The structure of nuclei gives fundamental insight into strong interactions between nucleons, beyond-standard-model physics, and astrophysical processes in neutron-rich environments. A systematic theoretical description of nuclei based on inter-nucleon interactions has become possible over the past two decades. Such calculations are able to make predictions for observables difficult to measure experimentally and for nuclei currently not able to be studied at rare-isotope beam facilities. Moreover, these calculations are systematically improvable, allowing us to reach high precision and quantify theoretical uncertainties. However, the many-body methods employed, while scaling polynomially in the number of particles, still require supercomputers to evaluate the large-scale transformations of data to describe the system (many-body operators). Especially state-ofthe-art methods reaching higher precision require considerable computational resources.

Methoden

The main methods employed in this project are chiral effective field theory for nuclear forces and the in-medium similarity renormalization group to solve the many-body problem. Chiral effective field theory provides a general expansion of nuclear forces with free parameters to be fixed to data. In this project, uncertainties in these free parameters were accounted for using a Bayesian history matching prescription to generate potentially valid sets of parameter values. These each define a nuclear potential and can be fed into many-body calculations to assess input uncertainties in many-body calculations. The in-medium similarity renormalization group (IMSRG) is a many-body method that generates an approximate unitary transformation of the many-body Hamiltonian, which gives us the ground-state wavefunction and ground-state properties like the mass and radius of the nucleus. The method relies on a truncation in the many-body operators included, giving the IMSRG(2) approximation at the two-body level and the more refined IMSRG(3) approximation at the three-body level.

Ergebnisse

We used the IMSRG(2) to predict moments of charge density distributions in Yb isotopes, being used for pioneering laser-spectroscopy studies. A key feature of this study was the assessment of correlations across isotopes, as we studied 168Yb through 176Yb. This required many repeated many-body solutions. We used the IMSRG(3) to predict the differential charge radius from 12C to 13C with many-body uncertainties quantified. 12C is a particularly challenging nucleus to describe, with strong signatures of cluster structures. The improved many-body solution offered by the IMSRG(3) was essential here.

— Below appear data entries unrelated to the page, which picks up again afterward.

{"compound": "La5Nb2O12", "space_group": "No. 12", "method": "DFT-PBEsol", "minimum optical phonon frequency ω_min at the Γ point (imaginary modes negative) [cm⁻¹]": 85.95}
{"compound": "Sc2AgAl", "space_group": "No. 63", "system": "constrained to the Sc2AgZn lattice", "method": "r²SCAN+D3(BJ)-ATM", "electronic density of states near the Fermi level (within about 0.2 eV) [states/eV per atom]": 0.660}
{"compound": "Cd4MgZnSe5Te", "space_group": "No. 8", "system": "ε_biax = -1% in the (001) plane", "method": "DFT-PBEsol", "remark": "without LO-TO splitting", "highest Γ-point phonon frequency [cm⁻¹]": 297}
{"compound": "Ga2AlIn2As5", "space_group": "No. 160", "method": "TM", "electron band mass [m₀]": 0.04}
{"compound": "HfPt2In", "space_group": "No. 123", "method": "DFT (LDA)", "electronic density of states near the Fermi level (within about 0.2 eV) [states/eV per atom]": 0.461, "Fermi-surface average of vF [10⁵ m/s]": 5.233}
{"compound": "PbAg2Se2", "space_group": "No. 164", "method": "vdW-DF2", "remark": "doubtful", "hole conductivity effective mass (directional harmonic mean) [m₀]": 0.418}
{"compound": "Nb3Te", "space_group": "No. 223", "method": "DFT-PBEsol", "electronic density of states near the Fermi level (within about 0.4 eV) [states/eV per atom]": 0.529}
{"compound": "InGa4P4Sb", "space_group": "R3m", "system": "+6.75% shear strain between [11-20] and [1-100]", "method": "PET-MAD-S 1.6 (machine-learned potential)", "strain-induced change in total energy [meV/atom]": 13.72, "shearing stress (τ) [GPa]": 2.854}
{"compound": "Ti6In2O", "space_group": "No. 123", "method": "MACE-MPA-0 (machine-learned potential)", "V/N [Å3/atom]": 16.2}
{"compound": "Sc2ZnGeO6", "space_group": "No. 146", "method": "hybrid DFT (HSE06)", "theoretical VBM–CBM gap [eV]": 5.28}
{"compound": "Ba3Cu2Cd2As4", "space_group": "No. 164", "method": "DFT-PBEsol", "incompressibility [GPa]": 56}
{"compound": "CaCu2Te2", "space_group": "No. 164", "method": "hybrid DFT (HSE06)", "formation enthalpy [eV atom⁻¹]": -0.83}
{"compound": "MgZn5CdTe7", "space_group": "Cm", "method": "r²SCAN+rVV10", "V/N [Å3/atom]": 29.7}
{"compound": "NaLiSc2Se4", "space_group": "No. 82", "method": "DFT (r2SCAN)", "remark": "doubtful", "hole conductivity effective mass (directional harmonic mean) [m₀]": 3.020}
{"compound": "Ga3AsS2", "space_group": "No. 71", "method": "revTPSS", "remark": "doubtful: it includes the strain energy of another functional's geometry", "formation enthalpy [eV atom⁻¹]": -0.34}
{"compound": "Zr3CoAu5Al3", "space_group": "No. 44", "method": "hybrid DFT (HSE06)", "formation enthalpy [eV atom⁻¹]": -0.53}
{"compound": "LiCa2AsO", "space_group": "P4/mmm", "method": "DFT-PBEsol", "single-crystal elastic constant C13 [GPa]": 30.68, "single-crystal elastic constant C33 [GPa]": 118.8, "single-crystal elastic constant C44 [GPa]": 54.13, "ν (Hill average)": 0.183, "longitudinal sound speed in the polycrystalline material [km/s]": 6.437, "transverse sound velocity vt of the polycrystalline aggregate [km/s]": 4.011}
{"compound": "half-Heusler TiPtGe", "space_group": "F-43m", "system": "-1.6% biaxial strain in the (001) plane", "method": "PET-OMat-S (machine-learned potential)", "minimum optical phonon frequency ω_min at the Γ point (imaginary modes negative) [cm⁻¹]": 190.8}
{"compound": "ZnAl2O4 spinel", "space_group": "No. 227", "system": "under uniaxial strain of -2.25% in the [110] direction", "method": "rigid-ion Morse (force field)", "minimum optical phonon frequency ω_min at the Γ point (imaginary modes negative) [cm⁻¹]": 190.7}
{"compound": "ZnTiN2", "space_group": "P3m1", "method": "DFT (LDA)", "hole conductivity effective mass (directional harmonic mean) [m₀]": 0.407}
{"compound": "KIF2", "space_group": "No. 194", "method": "hybrid DFT (HSE06)", "unit cell dimension a [Å]": 4.424, "unit-cell parameter c [Å]": 12.61, "density ρ [g/cm³]": 3.169, "⟨dNN⟩ [Å]": 2.267, "shortest K nearest-neighbour distance [Å]": 2.762, "maximum first-shell bond length around potassium [Å]": 2.762}
{"compound": "CsNa2Bi", "space_group": "Pmmn", "system": "at 6 GPa", "method": "optB88-vdW", "V/N [Å3/atom]": 27.7}
{"compound": "La2Zn2Al4SiGe", "space_group": "Amm2", "method": "DFT-PBEsol", "formation enthalpy [eV atom⁻¹]": -0.48}
{"compound": "Ir4Ga3Ge", "space_group": "No. 123", "method": "SevenNet-l3i5 (machine-learned potential)", "remark": "without LO-TO splitting", "highest Γ-point phonon frequency [cm⁻¹]": 242}
{"compound": "SnSi3", "space_group": "No. 59", "system": "under uniaxial strain of -3% in the [010] direction", "method": "CAM-B3LYP", "theoretical minimum direct band gap [eV]": 3.660}
{"compound": "AgCuZnGeTe4", "space_group": "No. 82", "system": "ε_biax = +1.5% in the (001) plane", "method": "DFT-PBEsol", "minimum optical phonon frequency ω_min at the Γ point (imaginary modes negative) [cm⁻¹]": 40.95}
{"compound": "Nb3Au", "space_group": "Pm-3n", "method": "DFT (LDA)", "V/N [Å3/atom]": 16.9, "measured": "volume 17.56 Å³/atom (diffraction)"}
{"compound": "Ba2CaSe3", "space_group": "No. 164", "method": "DFT (r2SCAN)", "hole conductivity effective mass (directional harmonic mean) [m₀]": 0.546, "arithmetic mean of the Voigt and Reuss shear moduli [GPa]": 25.15, "isotropic Young's modulus in the Voigt–Reuss–Hill (VRH) scheme [GPa]": 62.98, "single-crystal elastic constant C11 [GPa]": 71.62, "single-crystal elastic constant C12 [GPa]": 23.89}
{"compound": "Pb3SSe2", "space_group": "C2/m", "method": "hybrid DFT (HSE06)", "theoretical minimum direct band gap [eV]": 0.825}
{"compound": "TaPd2Ni", "space_group": "No. 123", "method": "r²SCAN-L", "electronic density of states near the Fermi level (within about 0.2 eV) [states/eV per atom]": 1.364, "Fermi-surface average of vF [10⁵ m/s]": 1.931, "near-EF spin polarization [%]": 39.33, "highest spin moment of any atom [Bohr magnetons]": 0.330}
{"compound": "TaNbCuAl3", "space_group": "No. 160", "system": "under uniaxial strain of +2% in the [1-100] direction", "method": "DFT (r2SCAN)", "remark": "without LO-TO splitting", "highest Γ-point phonon frequency [cm⁻¹]": 533}
{"compound": "CaAg4P2", "space_group": "No. 65", "method": "vdW-DF-C09", "formation enthalpy [eV atom⁻¹]": -0.35}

We used the IMSRG(3) to compute excitation energies in neutron-rich Ca isotopes. A long-standing challenge of the IMSRG(2) has been the inability to quantitatively predict the first excited-state energy in 48Ca correctly, which is an indicator of the closed-shell structure of the nucleus. The IMSRG(3) allows us to assess many-body uncertainties and give a more precise prediction.

Diskussion

Our calculations of the structure of Yb isotopes are being used to understand precision isotope-shift measurements. Specifically, our calculations of higher moments of the charge distribution are novel in microscopic calculations. While a comparison with experimental data is still outstanding, we found that our precision calculations of 12C give important corrections over standard calculations. These will play a key role in assessing uncertainties and for a robust comparison with the alloptical measurement of the 12C–13C radius difference. We found that high precision calculations of the excitation energy of 48Ca were able to bring in important corrections, bringing the predicted value into better agreement with experiment. The calculations here are especially expensive, and work still needs to be done to scale the numerical implementation to many MPI ranks. A key goal for upcoming studies is to employ a distributed IMSRG solver, capable of storing three-body matrix elements (a key bottleneck) distributed across many nodes. This will enable unprecedented calculations reaching high precision in medium-mass and heavy nuclei. Developments to this end were also performed using the project on Lichtenberg.